His efforts (and the efforts of others like Educate Girls Globally) have been generally received well by the Afghans and the Pakistanis. Although the MSM doesn’t have time or space to report it, in year 2000, 800,000 Afghani children attended school. In 2008, 8,600,000 were attending school, and of these, 2,300,000 are girls.
It has not been easy. In 1996, he survived an eight day armed kidnapping in the Northwest Frontier Province tribal areas of western Pakistan, and escaped a 2003 firefight with feuding Afghan warlords by hiding for eight hours under putrid animal hides in a truck going to a leather-tanning factory. He has overcome two fatwehs from Islamic mullahs, one of which banished him from the country for teaching girls. He appealed to the top cleric, agreeing to leave if that was the decision, and after several weeks received a letter in a gift box which described his work as blessed by Allah.
Mortenson is a living hero to rural communities of Afghanistan and Pakistan, where he has gained the trust of Islamic leaders, military commanders and tribal chiefs from his tireless effort to champion education, especially for girls.
His cross-cultural expertise has brought him to speak on U.S. Capital Hill, national think tanks, the Pentagon, the Department of Defense, the U.S. State Department, libraries, outdoor groups, universities, schools, churches, mosques, synagogues, business and civic groups, women's organizations and many more.
As General Conway said, he, Admiral Mike Mullen (Chairman of the Joint Chiefs), and others in high places all read Three Cups of Tea (which has been on the NY Times best-seller list for 123 weeks) on their wives’ recommendations, but this essay comes from the discovery that they are all taking it very, very seriously!
It was the view of Professor Michael Doran, another speaker with broad State Department experience, that the State Department is an entity which exists to “negotiate behind closed doors with duly appointed representatives of recognized governments”. As an organization whose mission is “process”, success or failure are not important considerations – they are just a part of the process.
However, for the military on the ground in the Middle East, success is enormously important - in fact, an issue of life or death, and failure is unacceptable. It always takes several years of war for the American military and its political bosses to sort out the warriors from the politicians, and now it is done. To the U.S. government, Greg has advised listening, listening long and listening genuinely.
Admiral Mullen, General Stanley McCrystal, General Conway and one other top guy (I missed his name) have visited Afghanistan 32 times in the last year. On Adm.
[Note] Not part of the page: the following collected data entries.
Relaxed structures: I41md TaP(101) on I41/amd YPO4(100)

4 cells of TaP(101) on 2 of YPO4(100), with [010] along [010]; the film is strained by +3.4% and +1.8% in the plane and −1.7% along its normal. The learned potential PET-MAD placed the film on the substrate, for up to three pairs of terminations. DFT then relaxed up to 6 Å on each side of the interface, with the rest of the substrate held and the rest of the film rigid, and the same atoms of each slab alone.

The interface (96 O, 56 P, 32 Ta and 24 Y atoms), relaxed in r2SCAN+rVV10:
208
Lattice="0 6.8611 0 -12.0437 0 0 0 0 46.08" pbc="T T F"
O -6.538 0 6.683
O -0.516 0 6.683
O -7.014 3.429 6.683
O -0.992 3.429 6.683
P -7.546 0 7.804
P -1.524 0 7.804
O -8.552 1.186 7.794
O -2.53 1.186 7.794
O -11.021 2.244 7.793
O -4.999 2.244 7.793
P -12.027 3.431 7.803
P -6.005 3.431 7.803
O -11.023 4.618 7.789
O -5.001 4.618 7.789
O -8.551 5.674 7.791
O -2.529 5.674 7.791
Y -10.633 0 7.924
Y -4.612 0 7.924
Y -8.941 3.431 7.927
Y -2.919 3.431 7.927
O -6.895 3.432 9.092
O -0.873 3.432 9.092
O -6.655 6.86 9.092
O -0.633 6.86 9.092
O -9.563 3.433 10.11
O -3.541 3.433 10.11
O -10.011 6.859 10.11
O -3.989 6.859 10.11
P -9.042 0 11.31
Y -6.04 0.001 11.307
P -3.02 0 11.31
Y -0.018 0.001 11.307
O -8.088 1.206 11.312
O -2.066 1.206 11.312
O -11.485 2.226 11.312
O -5.463 2.226 11.312
P -10.53 3.431 11.311
Y -7.51 3.432 11.306
P -4.508 3.431 11.311
Y -1.488 3.432 11.306
O -11.486 4.636 11.315
O -5.464 4.636 11.315
O -8.086 5.656 11.313
O -2.064 5.656 11.313
O -9.989 0 12.521
O -3.967 0 12.521
O -9.582 3.431 12.521
O -3.56 3.431 12.521
O -6.571 0 13.544
O -0.549 0 13.544
O -6.978 3.431 13.544
O -0.956 3.431 13.544
Y -10.538 0 14.748
P -7.527 0 14.748
Y -4.516 0 14.748
P -1.505 0 14.748
O -8.484 1.204 14.748
O -2.462 1.204 14.748
O -11.087 2.227 14.748
O -5.065 2.227 14.748
Y -9.033 3.431 14.748
P -6.022 3.431 14.748
Y -3.011 3.431 14.748
P 0 3.431 14.748
O -11.087 4.634 14.748
O -5.065 4.634 14.748
O -8.484 5.658 14.748
O -2.462 5.658 14.748
O -6.571 0 15.951
O -0.549 0 15.951
O -6.978 3.431 15.951
O -0.956 3.431 15.951
O -9.989 0 16.975
O -3.967 0 16.975
O -9.582 3.431 16.975
O -3.56 3.431 16.975
P -9.033 0 18.178
Y -6.022 0 18.178
P -3.011 0 18.178
Y 0 0 18.178
O -8.076 1.204 18.178
O -2.054 1.204 18.178
O -11.495 2.227 18.178
O -5.473 2.227 18.178
P -10.538 3.431 18.178
Y -7.527 3.431 18.178
P -4.516 3.431 18.178
Y -1.505 3.431 18.178
O -11.495 4.634 18.178
O -5.473 4.634 18.178
O -8.076 5.658 18.178
O -2.054 5.658 18.178
O -9.989 0 19.382
O -3.967 0 19.382
O -9.582 3.431 19.382
O -3.56 3.431 19.382
O -6.571 0 20.405
O -0.549 0 20.405
O -6.978 3.431 20.405
O -0.956 3.431 20.405
Y -10.544 0 21.612
Y -4.522 0 21.612
P -1.509 0.004 21.611
O -8.486 1.205 21.62
O -2.478 1.201 21.596
O -11.079 2.228 21.621
O -5.08 2.228 21.639
Y -9.03 3.434 21.603
P -6.035 3.439 21.626
Y -3.009 3.427 21.603
P -0.013 3.422 21.627
O -11.103 4.633 21.639
O -5.057 4.633 21.622
O -8.499 5.66 21.596
O -2.464 5.657 21.621
P -7.531 6.858 21.611
O -0.552 0.027 22.816
O -0.99 3.393 22.814
O -7.012 3.47 22.814
O -6.574 6.832 22.816
O -3.959 0.013 23.861
O -3.492 3.33 23.853
O -9.513 3.535 23.853
O -9.981 6.845 23.861
O -8.05 1.313 24.929
O -5.568 2.203 24.872
O -11.463 2.255 24.857
P -4.562 3.352 24.949
P -10.584 3.508 24.949
O -5.44 4.607 24.856
O -11.588 4.658 24.873
O -2.03 5.549 24.929
Y -12.019 0.003 25.048
P -9.005 0.129 25.038
P -2.983 6.735 25.038
Y -5.997 6.858 25.048
Y -1.526 3.348 25.105
Y -7.547 3.515 25.105
O -2.045 1.091 25.154
O -8.068 5.771 25.153
O -9.951 0.29 26.248
O -3.929 6.57 26.247
O -3.726 3.213 26.254
O -9.748 3.651 26.253
P -6.292 0.928 27.786
P -0.286 2.525 27.768
P -6.308 4.336 27.768
P -0.27 5.934 27.786
Ta -10.497 0.753 28.282
Ta -4.457 2.677 28.271
Ta -10.479 4.185 28.271
Ta -4.475 6.109 28.282
Ta -1.553 0.833 29.102
Ta -7.571 2.614 29.101
Ta -1.549 4.248 29.1
Ta -7.575 6.029 29.102
P -3.925 0.913 30.016
P -9.947 2.522 30.008
P -3.925 4.34 30.008
P -9.947 5.949 30.016
P -7.169 0.875 30.903
P -1.145 2.555 30.91
P -7.166 4.307 30.91
P -1.148 5.987 30.903
Ta -11.35 0.835 31.352
Ta -5.329 2.595 31.35
Ta -11.351 4.266 31.35
Ta -5.328 6.027 31.352
Ta -2.562 0.853 32.154
Ta -8.585 2.578 32.153
Ta -2.563 4.284 32.153
Ta -8.584 6.009 32.154
P -4.88 0.858 33.192
P -10.902 2.573 33.192
P -4.88 4.288 33.192
P -10.902 6.003 33.192
P -8.129 0.858 34
P -2.107 2.573 34
P -8.129 4.288 34
P -2.107 6.003 34
Ta -0.269 0.86 34.463
Ta -6.291 2.575 34.463
Ta -0.269 4.291 34.463
Ta -6.291 6.006 34.463
Ta -3.479 0.857 35.3
Ta -9.5 2.573 35.3
Ta -3.479 4.288 35.3
Ta -9.5 6.003 35.3
P -5.849 0.86 36.243
P -11.871 2.576 36.243
P -5.849 4.291 36.243
P -11.871 6.006 36.243
P -9.062 0.858 37.22
P -3.04 2.573 37.22
P -9.062 4.288 37.22
P -3.04 6.004 37.22
Ta -1.131 0.86 37.651
Ta -7.152 2.575 37.651
Ta -1.131 4.291 37.651
Ta -7.152 6.006 37.651
Ta -4.573 0.857 38.247
Ta -10.595 2.572 38.247
Ta -4.573 4.287 38.247
Ta -10.595 6.003 38.247
P -6.624 0.863 39.457
P -0.602 2.578 39.457
P -6.624 4.293 39.457
P -0.602 6.009 39.457

The strained slab of I41md TaP(101) alone (32 P and 32 Ta atoms), relaxed in r2SCAN+rVV10:
64
Lattice="0 6.8611 0 -12.0437 0 0 0 0 25.6" pbc="T T F"
P -6.273 0.857 6.969
P -0.251 2.573 6.969
P -6.273 4.288 6.969
P -0.251 6.003 6.969
Ta -10.586 0.857 7.555
Ta -4.564 2.573 7.555
Ta -10.586 4.288 7.555
Ta -4.564 6.003 7.555
Ta -1.612 0.857 8.228
Ta -7.634 2.573 8.228
Ta -1.612 4.288 8.228
Ta -7.634 6.003 8.228
P -3.938 0.857 9.241
P -9.959 2.573 9.241
P -3.938 4.288 9.241
P -9.959 6.003 9.241
P -7.206 0.857 10.061
P -1.184 2.572 10.061
P -7.206 4.288 10.061
P -1.184 6.003 10.061
Ta -11.379 0.857 10.536
Ta -5.357 2.573 10.536
Ta -11.379 4.288 10.536
Ta -5.357 6.003 10.536
Ta -2.579 0.857 11.347
Ta -8.6 2.572 11.347
Ta -2.579 4.288 11.347
Ta -8.6 6.003 11.347
P -4.903 0.857 12.384
P -10.925 2.572 12.384
P -4.903 4.287 12.384
P -10.925 6.003 12.384
P -8.152 0.857 13.192
P -2.13 2.572 13.192
P -8.152 4.287 13.192
P -2.13 6.003 13.192
Ta -0.292 0.859 13.655
Ta -6.314 2.575 13.655
Ta -0.292 4.29 13.655
Ta -6.314 6.005 13.655
Ta -3.502 0.857 14.492
Ta -9.524 2.572 14.492
Ta -3.502 4.287 14.492
Ta -9.524 6.003 14.492
P -5.872 0.86 15.436
P -11.894 2.575 15.436
P -5.872 4.29 15.436
P -11.894 6.005 15.436
P -9.085 0.857 16.412
P -3.063 2.572 16.412
P -9.085 4.288 16.412
P -3.063 6.003 16.412
Ta -1.154 0.859 16.844
Ta -7.176 2.575 16.844
Ta -1.154 4.29 16.844
Ta -7.176 6.005 16.844
Ta -4.596 0.856 17.439
Ta -10.618 2.571 17.439
Ta -4.596 4.287 17.439
Ta -10.618 6.002 17.439
P -6.647 0.862 18.649
P -0.625 2.577 18.649
P -6.647 4.293 18.649
P -0.625 6.008 18.649

The interface (96 O, 56 P, 32 Ta and 24 Y atoms), relaxed in r2SCAN+rVV10:
208
Lattice="0 6.8611 0 -12.0437 0 0 0 0 46.08" pbc="T T F"
O -6.538 0 6.781
O -0.516 0 6.781
O -7.014 3.429 6.781
O -0.992 3.429 6.781
P -7.546 0 7.902
P -1.524 0 7.902
O -8.552 1.186 7.892
O -2.53 1.186 7.892
O -11.021 2.244 7.891
O -4.999 2.244 7.891
P -12.027 3.431 7.902
P -6.005 3.431 7.902
O -11.023 4.618 7.888
O -5.001 4.618 7.888
O -8.551 5.674 7.889
O -2.529 5.674 7.889
Y -10.633 0 8.023
Y -4.612 0 8.023
Y -8.941 3.431 8.025
Y -2.919 3.431 8.025
O -6.895 3.432 9.191
O -0.873 3.432 9.191
O -6.655 6.86 9.19
O -0.633 6.86 9.19
O -9.563 3.433 10.208
O -3.541 3.433 10.208
O -10.011 6.859 10.208
O -3.989 6.859 10.208
P -9.042 0 11.409
Y -6.04 0.001 11.405
P -3.02 0 11.409
Y -0.018 0.001 11.405
O -8.088 1.206 11.41
O -2.066 1.206 11.41
O -11.485 2.226 11.41
O -5.463 2.226 11.41
P -10.53 3.431 11.41
Y -7.51 3.432 11.404
P -4.508 3.431 11.41
Y -1.488 3.432 11.404
O -11.486 4.636 11.413
O -5.464 4.636 11.413
O -8.086 5.656 11.412
O -2.064 5.656 11.412
O -9.989 0 12.619
O -3.967 0 12.619
O -9.582 3.431 12.619
O -3.56 3.431 12.619
O -6.571 0 13.643
O -0.549 0 13.643
O -6.978 3.431 13.643
O -0.956 3.431 13.643
Y -10.538 0 14.846
P -7.527 0 14.846
Y -4.516 0 14.846
P -1.505 0 14.846
O -8.484 1.204 14.846
O -2.462 1.204 14.846
O -11.087 2.227 14.846
O -5.065 2.227 14.846
Y -9.033 3.431 14.846
P -6.022 3.431 14.846
Y -3.011 3.431 14.846
P 0 3.431 14.846
O -11.087 4.634 14.846
O -5.065 4.634 14.846
O -8.484 5.658 14.846
O -2.462 5.658 14.846
O -6.571 0 16.05
O -0.549 0 16.05
O -6.978 3.431 16.05
O -0.956 3.431 16.05
O -9.989 0 17.073
O -3.967 0 17.073
O -9.582 3.431 17.073
O -3.56 3.431 17.073
P -9.033 0 18.277
Y -6.022 0 18.277
P -3.011 0 18.277
Y 0 0 18.277
O -8.076 1.204 18.277
O -2.054 1.204 18.277
O -11.495 2.227 18.277
O -5.473 2.227 18.277
P -10.538 3.431 18.277
Y -7.527 3.431 18.277
P -4.516 3.431 18.277
Y -1.505 3.431 18.277
O -11.495 4.634 18.277
O -5.473 4.634 18.277
O -8.076 5.658 18.277
O -2.054 5.658 18.277
O -9.989 0 19.48
O -3.967 0 19.48
O -9.582 3.431 19.48
O -3.56 3.431 19.48
O -6.571 0 20.504
O -0.549 0 20.504
O -6.978 3.431 20.504
O -0.956 3.431 20.504
Y -10.527 0.001 21.709
P -1.494 0.002 21.719
O -8.473 1.206 21.717
O -2.456 1.205 21.719
O -11.087 2.226 21.708
O -5.063 2.226 21.713
Y -9.036 3.43 21.712
P -6.023 3.431 21.712
Y -3.014 3.432 21.714
P -0.001 3.431 21.712
O -11.085 4.635 21.713
O -5.065 4.636 21.707
O -8.479 5.657 21.719
O -2.451 5.656 21.718
P -7.516 6.86 21.719
Y -4.506 6.86 21.708
O -0.522 0.006 22.916
O -6.984 3.433 22.917
O -0.964 3.429 22.916
O -6.546 6.856 22.917
O -9.948 0.044 23.929
O -9.602 3.393 23.936
O -3.584 3.47 23.937
O -3.929 6.819 23.925
Y -11.97 0.041 25.139
P -2.975 0.013 25.148
O -2.017 1.223 25.088
O -5.478 2.196 25.12
Y -7.564 3.402 25.131
Y -1.543 3.462 25.13
O -11.501 4.668 25.11
O -8.04 5.64 25.099
Y -5.945 6.822 25.142
O -7.997 1.17 25.182
O -11.534 2.279 25.224
P -4.511 3.4 25.18
P -10.536 3.463 25.173
O -5.51 4.585 25.233
O -1.974 5.694 25.171
P -8.998 6.85 25.154
O -3.927 0.005 26.339
O -9.562 3.487 26.349
O -9.959 6.856 26.34
O -3.532 3.375 26.35
P -0.803 0.865 28.032
P -6.833 2.66 28.038
P -0.812 4.316 28.035
P -6.823 6.11 28.036
P -4.028 0.928 28.914
P -10.044 2.616 28.893
P -4.028 4.362 28.892
P -10.044 6.05 28.917
Ta -8.226 0.936 29.3
Ta -2.199 2.601 29.282
Ta -8.218 4.376 29.288
Ta -2.209 6.041 29.296
Ta -11.439 0.925 30.037
Ta -5.424 2.638 30.028
Ta -11.447 4.342 30.024
Ta -5.415 6.056 30.042
P -1.727 0.916 31.14
P -7.753 2.639 31.141
P -1.731 4.34 31.137
P -7.749 6.064 31.143
P -4.982 0.916 31.94
P -11.001 2.638 31.938
P -4.978 4.343 31.941
P -11.005 6.066 31.937
Ta -9.16 0.916 32.436
Ta -3.137 2.628 32.437
Ta -9.161 4.348 32.438
Ta -3.137 6.06 32.435
Ta -0.333 0.921 33.243
Ta -6.355 2.636 33.243
Ta -0.333 4.352 33.243
Ta -6.355 6.067 33.243
P -2.671 0.909 34.268
P -8.693 2.624 34.268
P -2.671 4.34 34.268
P -8.693 6.055 34.268
P -5.976 0.915 35.083
P -11.997 2.631 35.083
P -5.976 4.346 35.083
P -11.997 6.061 35.083
Ta -10.139 0.914 35.5
Ta -4.117 2.63 35.5
Ta -10.139 4.345 35.5
Ta -4.117 6.06 35.5
Ta -1.292 0.914 36.418
Ta -7.314 2.629 36.418
Ta -1.292 4.344 36.418
Ta -7.314 6.059 36.418
P -3.684 0.916 37.254
P -9.706 2.631 37.254
P -3.684 4.347 37.254
P -9.706 6.062 37.254
P -6.872 0.914 38.418
P -0.851 2.629 38.418
P -6.872 4.345 38.418
P -0.851 6.06 38.418
Ta -10.908 0.916 38.621
Ta -4.886 2.631 38.621
Ta -10.908 4.347 38.621
Ta -4.886 6.062 38.621
Ta -2.559 0.915 39.302
Ta -8.581 2.63 39.302
Ta -2.559 4.346 39.302
Ta -8.581 6.061 39.302

The strained slab of I41md TaP(101) alone (32 P and 32 Ta atoms), relaxed in r2SCAN+rVV10:
64
Lattice="0 6.8611 0 -12.0437 0 0 0 0 25.6" pbc="T T F"
P -0.666 0.92 7.205
P -6.687 2.635 7.205
P -0.666 4.35 7.205
P -6.688 6.066 7.205
P -3.894 0.92 7.912
P -9.916 2.635 7.912
P -3.894 4.351 7.912
P -9.916 6.066 7.912
Ta -8.104 0.92 8.419
Ta -2.082 2.635 8.419
Ta -8.104 4.35 8.419
Ta -2.082 6.066 8.419
Ta -11.286 0.92 9.153
Ta -5.264 2.635 9.153
Ta -11.286 4.351 9.153
Ta -5.264 6.066 9.153
P -1.596 0.919 10.255
P -7.618 2.635 10.255
P -1.596 4.35 10.255
P -7.618 6.065 10.255
P -4.844 0.92 11.056
P -10.866 2.636 11.056
P -4.844 4.351 11.056
P -10.866 6.066 11.056
Ta -9.021 0.918 11.559
Ta -2.999 2.633 11.559
Ta -9.021 4.348 11.559
Ta -2.999 6.064 11.559
Ta -0.201 0.923 12.366
Ta -6.223 2.639 12.366
Ta -0.201 4.354 12.366
Ta -6.223 6.069 12.366
P -2.538 0.911 13.39
P -8.56 2.627 13.39
P -2.538 4.342 13.39
P -8.56 6.057 13.39
P -5.843 0.918 14.206
P -11.865 2.633 14.206
P -5.843 4.348 14.206
P -11.865 6.064 14.206
Ta -10.006 0.917 14.623
Ta -3.984 2.632 14.623
Ta -10.006 4.347 14.623
Ta -3.984 6.063 14.623
Ta -1.16 0.916 15.541
Ta -7.182 2.631 15.541
Ta -1.16 4.346 15.541
Ta -7.182 6.062 15.541
P -3.551 0.919 16.376
P -9.573 2.634 16.376
P -3.551 4.349 16.376
P -9.573 6.064 16.376
P -6.74 0.917 17.541
P -0.718 2.632 17.541
P -6.74 4.347 17.541
P -0.718 6.062 17.541
Ta -10.775 0.919 17.744
Ta -4.753 2.634 17.744
Ta -10.775 4.349 17.744
Ta -4.753 6.064 17.744
Ta -2.426 0.917 18.424
Ta -8.448 2.633 18.424
Ta -2.426 4.348 18.424
Ta -8.448 6.063 18.424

Mullen’s last trip he gave a slightly offended Karzai an hour or less and then spent twelve hours meeting local imams and elders, drinking tea and listening to them, and they said some things that were not very polite, but he listened. And then he flew to the tribal areas of Pakistan and drank tea listened to another group of leaders for another twelve hours.
Speaker after speaker among the academics agreed that it was only the U.S. military which had the intellectual ability, the motivation, the tools, the cultural sensitivity and the presence to relate to the people of diverse cultures around the world. They are not perfect, but they are the best the United States has to offer.
Incidentally, Greg is from Montana, of Norwegian Lutheran extraction, and will not accept a penny from the U.S. government. He has a new book coming, fans, about his recent experiences, which will be titled Stones into Schools. On his way to K2, he was not sensitive to the misery in the villages, and had he succeeded in reaching the summit, he might never have been.